A week later I wrote to a few of my closest friends.

“Ella was right and I was wrong. My BMs idea of a meeting is one that was to be held at a place and time to suit her with no attempt to see if it suited me. It was to be refereed (or facilitated or whatever) by somebody she has paid for and whom she knows through her work. She also wanted a formal agenda - written by her of course with no attempt to ask me for input. I refused to meet on was what basically her home territory and with her choice of impartial facilitator (impartial as in my BM already knew her and was paying her to be there). In the end we agreed to meet at the Country Park and agreed that I could bring a supporter with me. I arrived at the appointed meeting place ten minutes early and waited until my BM arrived nearly 15 minutes late - sharing her car with the so-called impartial facilitator who hadn't been invited!

Exactly as people dear to me had predicted she then started to read out what was clearly a prepared statement. Within a couple of minutes it became clear that the statement was going to be some variation on “blame on both sides”, “I have said sorry, what more do you want”, “I did what seemed best at the time” and “this is all very upsetting to me”. She was most put out when after 3 minutes I stopped her.

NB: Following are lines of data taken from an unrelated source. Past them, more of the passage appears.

Calculated properties

r2SCAN+U gives Zn2Mo3O8 (P63mc) a shear modulus of 75 GPa and a Young modulus of 200 GPa.
r²SCAN gives Tl2Sr2Pb2Mg3Ge4S16 (I-42d) (temperature: 300) a c-axis phonon thermal conductivity κ_ph at T = 300 K (Boltzmann transport equation, r²SCAN meta-GGA) of 0.36 W/m·K.
HSE06 with spin-orbit coupling predicts that Lu2Pt2BiSb (I-42d) has an energy gap E_g from HSE06 with spin-orbit interaction of 0.00 eV, an E_inv (HSE06, negative for inverted bands) of -0.49 eV and a HSE06 topologically non-trivial gap of 0.00 eV.
r2SCAN+rVV10 gives CaAlGeN3 (Cc) a ρ of 4.03 g/cc, an E_hull (compound itself excluded from the hull) of -9 meV atom⁻¹ and an energy of cohesion of 5.22 eV/atom.
r²SCAN gives the (111) NbWTc2 surface (Fm-3m) a surface energy γ of 2.95 J m-2.
r2SCAN+U predicts that Cu2Pt3O8 (C2/m) has an atomic volume of 11.4 Å^3/atom.
MPB, on r2SCAN with the gap of HSE06 predicts that LiLa2NbO6 (P21/c) has a min. wavelength for anomalous dispersion (negative β_2) in a waveguide of 586 nm.
r²SCAN predicts that ordered Sn0.75Ge0.25 (C2) has a net magnetization of 0.00 μ_B/atom.
r²SCAN gives Ag2Al7 (P-31m) a ρ of 4.59 g/cc, an E_hull (compound itself excluded from the hull) of 30 meV atom⁻¹, an energy of cohesion of 3.42 eV/atom and a density of states at the Fermi energy of 0.36 per eV per atom.
G0W0's levels and their symmetry (from r2SCAN, with HSE06's spin-orbit coupling) predicts that HgTe (P42/mnm) (start: r²SCAN) has a G₀W₀ margin of the topological class of 0.07 eV and an E_inv (G0W0, negative for inverted bands) of -0.44 eV.
Boltzmann equation in PET-MAD, on a structure that the potential relaxed and DFT didn't predicts that Li2BeSiS4 (P-42c) (temperature: 300) has a direction-averaged lattice thermal conductivity at 300 K from the phonon BTE with a machine-learning interatomic potential of 16.25 W/m·K, a lattice thermal conductivity (LTC) along the highest-LTC direction, MLFF-based BTE, 300 K of 16.28 W/m·K, a smallest principal value of the MLIP-based BTE lattice thermal conductivity tensor at 300 K of 16.23 W/m·K, a ratio of maximum to minimum directional lattice thermal conductivity at 300 K from the Boltzmann transport equation with a machine learning interatomic potential of 1.00, an orientation-averaged phonon thermal conductivity at 300 K excluding phonon-isotope scattering (BTE with MLIP force constants) of 16.50 W/m·K and an average phonon broadening relative to mode frequency at 300 K from the BTE with a machine-learning force field of 0.79 %.
r²SCAN gives Fe2Ga3N5 (I-4m2) a calculated VBM–CBM gap of 0.75 eV.
phonons alone in r2SCAN, at 300 K gives Rh2InP (Pmmn) (spin-orbit: if heavy) an intrinsic (phonon-limited) resistivity ρ at 300 K of 14.88 uOhm cm and a conduction-electron mean free path at 300 K calculated with r2SCAN plus any correction for spin-orbit interaction of 10.7 nm.
r²SCAN predicts that gallium (Fm-3m) (no spin) has a ρ of 6.47 g/cc, an energy of cohesion of 2.70 eV/atom and a density of states at the Fermi energy of 0.40 per eV per atom. In experiments on Ga (Cmce), the cohesive energy is 2.82 eV per atom (sublimation energy). In experiments on Ga (face-centred orthorhombic, Cmce), the density is 5.91 g/cm³ (293 K).
r²SCAN predicts that Ca3Ag4I10 (P-1) has an E_hull (compound itself excluded from the hull) of 26 meV atom⁻¹.
r2SCAN+U gives the (11-1) chromium niobate surface (P2/c) an ionisation energy of 6.38 eV.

But once we moved away from her prepared script and the chat became unrehearsed I actually started to quite like her. I know a bit more about where she is coming from and she knows a bit more about how I am feeling. I shared bits about when I was very short of money at university and how it feels to have no parents to come to your graduation day. Not to make her feel guilty but to show her why I cannot just pretend that nothing has gone wrong between us.

She has explained why my Birth Father doesn’t want to see me and although I feel quite shocked and hurt by this there isn’t much I can do. Perhaps in time he will change his mind?”
Five years later people still ask me did I regret meeting my Birth Mother - the answer remains unchanged - on balance YES!